HOW TO COMPLETE THIS TASK:
What you return should be the lines of the data containing "PBEsol", each in full.

════

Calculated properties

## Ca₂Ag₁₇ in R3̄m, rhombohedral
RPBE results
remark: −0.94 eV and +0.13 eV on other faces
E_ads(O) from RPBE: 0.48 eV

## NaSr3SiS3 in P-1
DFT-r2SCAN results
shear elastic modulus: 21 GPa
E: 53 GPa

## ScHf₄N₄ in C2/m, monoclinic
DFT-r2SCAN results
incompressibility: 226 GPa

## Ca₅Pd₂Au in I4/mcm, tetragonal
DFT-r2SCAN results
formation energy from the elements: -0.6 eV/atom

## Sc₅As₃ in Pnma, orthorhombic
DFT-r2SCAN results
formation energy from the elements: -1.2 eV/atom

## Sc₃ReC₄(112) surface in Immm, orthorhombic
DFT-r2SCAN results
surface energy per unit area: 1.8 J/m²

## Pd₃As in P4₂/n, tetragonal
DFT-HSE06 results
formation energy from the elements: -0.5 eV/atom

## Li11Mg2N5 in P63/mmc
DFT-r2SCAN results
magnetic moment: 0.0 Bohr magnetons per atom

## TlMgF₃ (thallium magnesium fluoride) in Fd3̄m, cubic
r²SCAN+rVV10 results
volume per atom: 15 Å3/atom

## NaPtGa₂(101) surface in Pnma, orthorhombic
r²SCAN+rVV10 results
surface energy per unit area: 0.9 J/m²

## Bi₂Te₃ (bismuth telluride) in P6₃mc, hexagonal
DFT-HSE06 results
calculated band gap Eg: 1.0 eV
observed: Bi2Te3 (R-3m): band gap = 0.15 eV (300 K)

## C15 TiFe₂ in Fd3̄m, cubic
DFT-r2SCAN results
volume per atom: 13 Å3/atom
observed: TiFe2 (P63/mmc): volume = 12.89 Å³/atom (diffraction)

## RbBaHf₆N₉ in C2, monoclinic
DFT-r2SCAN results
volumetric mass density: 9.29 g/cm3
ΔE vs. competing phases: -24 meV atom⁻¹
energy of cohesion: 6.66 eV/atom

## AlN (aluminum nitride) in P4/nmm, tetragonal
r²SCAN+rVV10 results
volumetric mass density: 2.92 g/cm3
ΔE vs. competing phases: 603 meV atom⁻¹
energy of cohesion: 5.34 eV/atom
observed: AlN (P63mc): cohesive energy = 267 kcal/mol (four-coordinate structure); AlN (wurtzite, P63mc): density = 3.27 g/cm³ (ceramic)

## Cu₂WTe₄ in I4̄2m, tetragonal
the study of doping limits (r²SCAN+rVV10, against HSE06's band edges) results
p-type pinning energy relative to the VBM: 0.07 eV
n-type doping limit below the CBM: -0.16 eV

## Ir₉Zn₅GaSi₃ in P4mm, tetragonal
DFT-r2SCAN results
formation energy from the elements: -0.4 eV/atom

════

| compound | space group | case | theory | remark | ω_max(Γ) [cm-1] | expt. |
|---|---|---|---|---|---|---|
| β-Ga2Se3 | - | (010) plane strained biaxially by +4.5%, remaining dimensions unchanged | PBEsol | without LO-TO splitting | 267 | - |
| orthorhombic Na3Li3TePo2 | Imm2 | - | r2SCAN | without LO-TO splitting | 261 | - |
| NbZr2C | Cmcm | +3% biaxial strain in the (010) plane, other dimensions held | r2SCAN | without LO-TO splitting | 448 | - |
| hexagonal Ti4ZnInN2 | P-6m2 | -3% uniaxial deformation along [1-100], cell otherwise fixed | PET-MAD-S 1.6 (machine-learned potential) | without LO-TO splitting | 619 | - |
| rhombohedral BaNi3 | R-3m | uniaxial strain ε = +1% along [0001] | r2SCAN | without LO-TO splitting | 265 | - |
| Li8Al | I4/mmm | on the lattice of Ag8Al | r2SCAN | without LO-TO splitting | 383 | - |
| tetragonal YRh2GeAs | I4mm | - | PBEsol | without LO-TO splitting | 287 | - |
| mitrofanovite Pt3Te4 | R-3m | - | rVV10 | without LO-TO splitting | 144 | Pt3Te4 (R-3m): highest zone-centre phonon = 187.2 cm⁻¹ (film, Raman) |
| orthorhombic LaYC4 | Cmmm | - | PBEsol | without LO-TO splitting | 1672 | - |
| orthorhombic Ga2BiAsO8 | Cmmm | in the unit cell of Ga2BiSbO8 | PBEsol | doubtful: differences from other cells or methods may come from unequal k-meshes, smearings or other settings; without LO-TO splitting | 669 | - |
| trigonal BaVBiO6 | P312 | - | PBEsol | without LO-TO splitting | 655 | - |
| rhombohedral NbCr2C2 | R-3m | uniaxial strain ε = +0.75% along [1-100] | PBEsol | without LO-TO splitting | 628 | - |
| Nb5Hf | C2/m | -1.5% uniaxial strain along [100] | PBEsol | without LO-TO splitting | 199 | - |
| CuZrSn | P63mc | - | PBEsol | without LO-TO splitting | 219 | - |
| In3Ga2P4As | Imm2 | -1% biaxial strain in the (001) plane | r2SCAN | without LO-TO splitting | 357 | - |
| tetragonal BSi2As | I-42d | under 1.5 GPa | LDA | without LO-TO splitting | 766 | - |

════

TASK RESPONSE:
| β-Ga2Se3 | - | (010) plane strained biaxially by +4.5%, remaining dimensions unchanged | PBEsol | without LO-TO splitting | 267 | - |
| tetragonal YRh2GeAs | I4mm | - | PBEsol | without LO-TO splitting | 287 | - |
| orthorhombic LaYC4 | Cmmm | - | PBEsol | without LO-TO splitting | 1672 | - |
| orthorhombic Ga2BiAsO8 | Cmmm | in the unit cell of Ga2BiSbO8 | PBEsol | doubtful: differences from other cells or methods may come from unequal k-meshes, smearings or other settings; without LO-TO splitting | 669 | - |
| trigonal BaVBiO6 | P312 | - | PBEsol | without LO-TO splitting | 655 | - |
| rhombohedral NbCr2C2 | R-3m | uniaxial strain ε = +0.75% along [1-100] | PBEsol | without LO-TO splitting | 628 | - |
| Nb5Hf | C2/m | -1.5% uniaxial strain along [100] | PBEsol | without LO-TO splitting | 199 | - |
| CuZrSn | P63mc | - | PBEsol | without LO-TO splitting | 219 | - |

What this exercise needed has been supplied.